◆ **What you are asked to do**: Below is some data. Retype exactly the lines starting at the one with "0.492 states/eV per atom |" and ending at the one with "12.5 Å³/atom |".

◆ **Information given**:
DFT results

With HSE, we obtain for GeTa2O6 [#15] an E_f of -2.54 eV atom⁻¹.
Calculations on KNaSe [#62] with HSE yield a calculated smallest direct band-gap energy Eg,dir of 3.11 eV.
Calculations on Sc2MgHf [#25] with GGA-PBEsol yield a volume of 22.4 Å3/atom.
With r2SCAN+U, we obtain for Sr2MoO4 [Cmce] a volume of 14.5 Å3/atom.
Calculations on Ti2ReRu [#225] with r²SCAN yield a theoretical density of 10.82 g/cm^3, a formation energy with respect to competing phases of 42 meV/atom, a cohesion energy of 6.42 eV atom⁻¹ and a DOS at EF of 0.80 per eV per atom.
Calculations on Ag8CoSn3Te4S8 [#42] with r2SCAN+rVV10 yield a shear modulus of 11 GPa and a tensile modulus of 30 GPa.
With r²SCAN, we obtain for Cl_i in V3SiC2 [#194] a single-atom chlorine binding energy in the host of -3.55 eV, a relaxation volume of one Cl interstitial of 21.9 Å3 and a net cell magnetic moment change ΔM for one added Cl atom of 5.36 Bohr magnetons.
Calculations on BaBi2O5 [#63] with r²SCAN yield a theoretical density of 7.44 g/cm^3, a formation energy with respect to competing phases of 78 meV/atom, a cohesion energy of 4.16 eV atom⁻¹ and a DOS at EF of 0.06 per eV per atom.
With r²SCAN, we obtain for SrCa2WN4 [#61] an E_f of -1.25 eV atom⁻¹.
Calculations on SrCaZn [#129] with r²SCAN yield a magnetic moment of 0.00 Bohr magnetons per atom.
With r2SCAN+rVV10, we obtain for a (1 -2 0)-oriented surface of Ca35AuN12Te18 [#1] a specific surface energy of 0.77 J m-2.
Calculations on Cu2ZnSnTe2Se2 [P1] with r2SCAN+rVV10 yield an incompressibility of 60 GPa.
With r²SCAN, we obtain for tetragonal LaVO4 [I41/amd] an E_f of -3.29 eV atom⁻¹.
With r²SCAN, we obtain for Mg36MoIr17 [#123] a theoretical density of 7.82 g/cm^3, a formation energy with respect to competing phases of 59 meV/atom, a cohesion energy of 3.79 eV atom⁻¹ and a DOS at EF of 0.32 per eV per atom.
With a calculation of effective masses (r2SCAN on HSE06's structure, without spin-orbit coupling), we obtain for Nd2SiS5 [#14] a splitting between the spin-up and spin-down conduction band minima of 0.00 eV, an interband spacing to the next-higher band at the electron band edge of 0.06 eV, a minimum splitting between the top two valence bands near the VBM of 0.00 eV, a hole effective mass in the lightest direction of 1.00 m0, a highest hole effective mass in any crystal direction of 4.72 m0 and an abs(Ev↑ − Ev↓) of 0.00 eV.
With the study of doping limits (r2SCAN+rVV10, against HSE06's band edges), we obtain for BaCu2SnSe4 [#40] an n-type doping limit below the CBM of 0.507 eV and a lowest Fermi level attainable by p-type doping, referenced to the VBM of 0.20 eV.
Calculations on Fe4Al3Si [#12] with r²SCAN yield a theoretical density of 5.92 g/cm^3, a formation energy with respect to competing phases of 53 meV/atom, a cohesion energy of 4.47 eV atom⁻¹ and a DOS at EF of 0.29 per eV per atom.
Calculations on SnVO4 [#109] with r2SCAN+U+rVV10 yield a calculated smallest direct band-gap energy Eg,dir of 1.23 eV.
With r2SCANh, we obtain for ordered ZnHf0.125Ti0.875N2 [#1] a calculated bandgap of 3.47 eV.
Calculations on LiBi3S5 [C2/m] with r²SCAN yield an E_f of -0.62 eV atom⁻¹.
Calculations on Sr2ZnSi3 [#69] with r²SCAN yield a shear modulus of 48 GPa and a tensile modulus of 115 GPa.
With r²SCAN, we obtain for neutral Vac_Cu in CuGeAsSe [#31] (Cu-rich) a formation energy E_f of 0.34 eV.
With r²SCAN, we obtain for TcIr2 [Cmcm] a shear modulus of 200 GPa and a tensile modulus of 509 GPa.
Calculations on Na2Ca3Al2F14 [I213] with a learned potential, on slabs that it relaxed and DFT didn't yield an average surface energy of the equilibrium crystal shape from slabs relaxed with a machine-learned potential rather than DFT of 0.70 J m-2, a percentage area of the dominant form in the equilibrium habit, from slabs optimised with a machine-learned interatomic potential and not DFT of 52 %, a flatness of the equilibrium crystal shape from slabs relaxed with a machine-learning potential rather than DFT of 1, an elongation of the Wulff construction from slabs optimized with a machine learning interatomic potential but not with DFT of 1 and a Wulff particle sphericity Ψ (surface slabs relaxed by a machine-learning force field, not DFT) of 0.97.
==
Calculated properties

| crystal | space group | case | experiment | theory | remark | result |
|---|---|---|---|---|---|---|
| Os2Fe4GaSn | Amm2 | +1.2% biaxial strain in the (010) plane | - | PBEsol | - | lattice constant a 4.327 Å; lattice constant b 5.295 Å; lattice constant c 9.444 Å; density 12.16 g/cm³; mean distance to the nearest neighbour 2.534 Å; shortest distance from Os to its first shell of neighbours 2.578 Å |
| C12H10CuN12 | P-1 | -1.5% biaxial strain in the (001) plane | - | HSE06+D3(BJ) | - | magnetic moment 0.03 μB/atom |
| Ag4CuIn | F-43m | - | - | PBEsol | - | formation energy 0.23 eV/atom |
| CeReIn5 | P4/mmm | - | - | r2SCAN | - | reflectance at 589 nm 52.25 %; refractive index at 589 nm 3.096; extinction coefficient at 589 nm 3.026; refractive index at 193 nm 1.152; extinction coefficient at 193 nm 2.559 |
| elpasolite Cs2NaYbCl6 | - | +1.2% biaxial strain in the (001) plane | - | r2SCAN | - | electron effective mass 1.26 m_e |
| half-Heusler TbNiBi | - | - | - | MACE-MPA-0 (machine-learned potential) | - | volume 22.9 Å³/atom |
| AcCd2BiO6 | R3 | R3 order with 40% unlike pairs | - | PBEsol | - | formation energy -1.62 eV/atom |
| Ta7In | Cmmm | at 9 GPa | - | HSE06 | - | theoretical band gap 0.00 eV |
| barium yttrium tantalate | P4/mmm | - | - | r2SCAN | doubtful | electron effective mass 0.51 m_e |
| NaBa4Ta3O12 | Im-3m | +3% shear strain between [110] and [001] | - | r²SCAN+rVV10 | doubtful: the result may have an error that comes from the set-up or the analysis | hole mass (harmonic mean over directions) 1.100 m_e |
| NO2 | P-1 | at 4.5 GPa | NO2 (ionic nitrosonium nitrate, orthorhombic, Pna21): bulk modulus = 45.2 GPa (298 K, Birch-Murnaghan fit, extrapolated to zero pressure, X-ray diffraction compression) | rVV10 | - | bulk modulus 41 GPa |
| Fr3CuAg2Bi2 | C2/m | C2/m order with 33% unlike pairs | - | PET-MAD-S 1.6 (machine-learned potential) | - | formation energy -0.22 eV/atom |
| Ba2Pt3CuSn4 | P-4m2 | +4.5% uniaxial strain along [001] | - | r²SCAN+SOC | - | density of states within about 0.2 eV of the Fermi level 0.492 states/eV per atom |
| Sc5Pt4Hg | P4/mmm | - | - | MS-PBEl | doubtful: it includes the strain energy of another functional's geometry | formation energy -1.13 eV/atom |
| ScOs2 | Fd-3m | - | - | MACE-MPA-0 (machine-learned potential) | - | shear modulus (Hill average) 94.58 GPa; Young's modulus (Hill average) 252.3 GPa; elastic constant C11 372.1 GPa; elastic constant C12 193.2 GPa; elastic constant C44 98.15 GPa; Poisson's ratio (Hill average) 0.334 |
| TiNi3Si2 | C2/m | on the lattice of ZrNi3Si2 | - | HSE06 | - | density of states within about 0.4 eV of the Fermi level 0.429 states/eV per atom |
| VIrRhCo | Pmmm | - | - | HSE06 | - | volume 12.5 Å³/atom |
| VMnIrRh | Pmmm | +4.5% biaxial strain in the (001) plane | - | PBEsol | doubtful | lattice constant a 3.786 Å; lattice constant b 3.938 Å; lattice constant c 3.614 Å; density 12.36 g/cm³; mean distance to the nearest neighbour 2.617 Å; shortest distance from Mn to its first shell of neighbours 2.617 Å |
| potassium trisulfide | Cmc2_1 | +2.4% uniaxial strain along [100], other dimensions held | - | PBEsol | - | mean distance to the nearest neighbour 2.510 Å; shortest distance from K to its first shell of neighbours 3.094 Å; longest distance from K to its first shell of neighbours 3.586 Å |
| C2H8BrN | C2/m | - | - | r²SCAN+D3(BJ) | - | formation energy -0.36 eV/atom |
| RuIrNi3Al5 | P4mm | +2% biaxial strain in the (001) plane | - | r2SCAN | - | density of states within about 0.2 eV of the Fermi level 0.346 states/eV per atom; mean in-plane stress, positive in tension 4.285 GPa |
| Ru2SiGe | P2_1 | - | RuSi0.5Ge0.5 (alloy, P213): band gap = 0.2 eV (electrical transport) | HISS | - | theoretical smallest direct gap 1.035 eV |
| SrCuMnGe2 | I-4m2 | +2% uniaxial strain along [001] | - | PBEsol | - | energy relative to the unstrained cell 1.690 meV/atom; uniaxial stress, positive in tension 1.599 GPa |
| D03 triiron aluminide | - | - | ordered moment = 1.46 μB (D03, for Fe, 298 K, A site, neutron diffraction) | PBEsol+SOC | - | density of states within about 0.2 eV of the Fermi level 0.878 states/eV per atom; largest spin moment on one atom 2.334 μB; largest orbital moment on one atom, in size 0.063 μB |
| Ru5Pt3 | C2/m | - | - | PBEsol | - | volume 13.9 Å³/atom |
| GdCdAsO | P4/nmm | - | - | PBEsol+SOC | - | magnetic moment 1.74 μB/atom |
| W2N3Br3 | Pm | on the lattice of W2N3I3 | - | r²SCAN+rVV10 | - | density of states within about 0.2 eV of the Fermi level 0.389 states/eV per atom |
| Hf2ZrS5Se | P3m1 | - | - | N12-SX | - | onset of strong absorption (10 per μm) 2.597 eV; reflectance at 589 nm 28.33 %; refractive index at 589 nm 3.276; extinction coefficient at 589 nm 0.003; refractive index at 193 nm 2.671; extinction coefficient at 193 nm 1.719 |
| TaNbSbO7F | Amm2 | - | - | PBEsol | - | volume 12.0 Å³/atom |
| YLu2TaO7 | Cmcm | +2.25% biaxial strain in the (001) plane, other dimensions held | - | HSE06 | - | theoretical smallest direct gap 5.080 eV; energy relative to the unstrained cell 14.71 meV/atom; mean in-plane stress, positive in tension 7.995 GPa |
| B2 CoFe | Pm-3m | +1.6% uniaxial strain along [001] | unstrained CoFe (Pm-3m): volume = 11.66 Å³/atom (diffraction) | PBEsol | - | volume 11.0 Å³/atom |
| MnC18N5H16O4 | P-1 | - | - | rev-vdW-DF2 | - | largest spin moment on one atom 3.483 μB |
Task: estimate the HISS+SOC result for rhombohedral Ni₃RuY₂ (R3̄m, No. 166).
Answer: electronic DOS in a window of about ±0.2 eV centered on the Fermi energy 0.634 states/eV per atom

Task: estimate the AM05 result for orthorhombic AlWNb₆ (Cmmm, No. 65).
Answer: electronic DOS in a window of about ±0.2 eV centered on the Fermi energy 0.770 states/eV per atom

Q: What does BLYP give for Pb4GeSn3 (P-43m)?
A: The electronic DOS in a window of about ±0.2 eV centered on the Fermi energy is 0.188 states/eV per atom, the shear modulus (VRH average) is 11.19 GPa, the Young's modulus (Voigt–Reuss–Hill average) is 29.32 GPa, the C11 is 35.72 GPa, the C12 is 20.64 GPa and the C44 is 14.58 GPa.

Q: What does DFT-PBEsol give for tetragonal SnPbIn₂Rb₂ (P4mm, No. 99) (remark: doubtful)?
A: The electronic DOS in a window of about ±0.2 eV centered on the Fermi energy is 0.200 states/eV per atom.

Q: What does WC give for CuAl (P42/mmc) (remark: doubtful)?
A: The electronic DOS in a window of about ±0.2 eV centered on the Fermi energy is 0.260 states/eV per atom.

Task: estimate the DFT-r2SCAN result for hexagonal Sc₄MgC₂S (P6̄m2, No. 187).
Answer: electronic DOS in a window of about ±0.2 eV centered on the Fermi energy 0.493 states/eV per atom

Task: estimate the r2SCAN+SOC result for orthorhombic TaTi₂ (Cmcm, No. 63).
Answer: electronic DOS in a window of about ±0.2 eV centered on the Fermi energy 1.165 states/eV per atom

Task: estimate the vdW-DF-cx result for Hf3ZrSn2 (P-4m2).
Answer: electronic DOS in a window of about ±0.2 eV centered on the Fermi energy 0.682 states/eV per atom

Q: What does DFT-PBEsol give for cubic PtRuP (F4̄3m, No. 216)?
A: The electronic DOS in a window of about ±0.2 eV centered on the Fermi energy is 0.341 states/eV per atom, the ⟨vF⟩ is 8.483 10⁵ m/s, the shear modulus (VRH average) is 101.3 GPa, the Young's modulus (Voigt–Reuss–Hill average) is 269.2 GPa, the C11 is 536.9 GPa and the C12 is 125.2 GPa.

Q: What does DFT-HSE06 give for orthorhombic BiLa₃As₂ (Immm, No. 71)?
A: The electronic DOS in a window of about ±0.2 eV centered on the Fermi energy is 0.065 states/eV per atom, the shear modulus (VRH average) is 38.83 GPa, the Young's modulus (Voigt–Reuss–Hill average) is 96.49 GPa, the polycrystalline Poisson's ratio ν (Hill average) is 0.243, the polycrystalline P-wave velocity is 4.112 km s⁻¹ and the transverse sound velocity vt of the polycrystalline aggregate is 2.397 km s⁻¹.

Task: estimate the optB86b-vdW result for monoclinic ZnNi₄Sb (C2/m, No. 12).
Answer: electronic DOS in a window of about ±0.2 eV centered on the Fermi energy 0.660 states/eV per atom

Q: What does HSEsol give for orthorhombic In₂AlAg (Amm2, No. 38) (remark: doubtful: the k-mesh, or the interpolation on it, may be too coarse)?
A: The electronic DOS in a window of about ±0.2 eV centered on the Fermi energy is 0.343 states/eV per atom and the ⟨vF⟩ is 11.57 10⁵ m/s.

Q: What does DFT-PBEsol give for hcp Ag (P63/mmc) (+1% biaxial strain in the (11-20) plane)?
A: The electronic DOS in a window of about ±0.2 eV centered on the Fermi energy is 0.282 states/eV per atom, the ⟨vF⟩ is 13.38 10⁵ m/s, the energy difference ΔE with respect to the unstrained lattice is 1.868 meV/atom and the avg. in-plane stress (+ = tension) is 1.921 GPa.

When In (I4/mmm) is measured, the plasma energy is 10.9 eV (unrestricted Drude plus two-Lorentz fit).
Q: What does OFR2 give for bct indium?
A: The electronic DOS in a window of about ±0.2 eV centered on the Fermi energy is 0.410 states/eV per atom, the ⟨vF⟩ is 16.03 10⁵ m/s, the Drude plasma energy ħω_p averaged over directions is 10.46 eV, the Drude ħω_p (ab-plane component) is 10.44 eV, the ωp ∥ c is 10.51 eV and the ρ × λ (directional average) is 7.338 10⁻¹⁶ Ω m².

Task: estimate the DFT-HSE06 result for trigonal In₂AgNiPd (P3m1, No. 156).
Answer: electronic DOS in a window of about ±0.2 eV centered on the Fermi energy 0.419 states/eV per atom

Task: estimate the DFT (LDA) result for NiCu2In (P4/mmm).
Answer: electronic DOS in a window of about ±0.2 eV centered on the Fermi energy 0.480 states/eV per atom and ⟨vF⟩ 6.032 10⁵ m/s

◆ **Response below**:
| Ba2Pt3CuSn4 | P-4m2 | +4.5% uniaxial strain along [001] | - | r²SCAN+SOC | - | density of states within about 0.2 eV of the Fermi level 0.492 states/eV per atom |
| Sc5Pt4Hg | P4/mmm | - | - | MS-PBEl | doubtful: it includes the strain energy of another functional's geometry | formation energy -1.13 eV/atom |
| ScOs2 | Fd-3m | - | - | MACE-MPA-0 (machine-learned potential) | - | shear modulus (Hill average) 94.58 GPa; Young's modulus (Hill average) 252.3 GPa; elastic constant C11 372.1 GPa; elastic constant C12 193.2 GPa; elastic constant C44 98.15 GPa; Poisson's ratio (Hill average) 0.334 |
| TiNi3Si2 | C2/m | on the lattice of ZrNi3Si2 | - | HSE06 | - | density of states within about 0.4 eV of the Fermi level 0.429 states/eV per atom |
| VIrRhCo | Pmmm | - | - | HSE06 | - | volume 12.5 Å³/atom |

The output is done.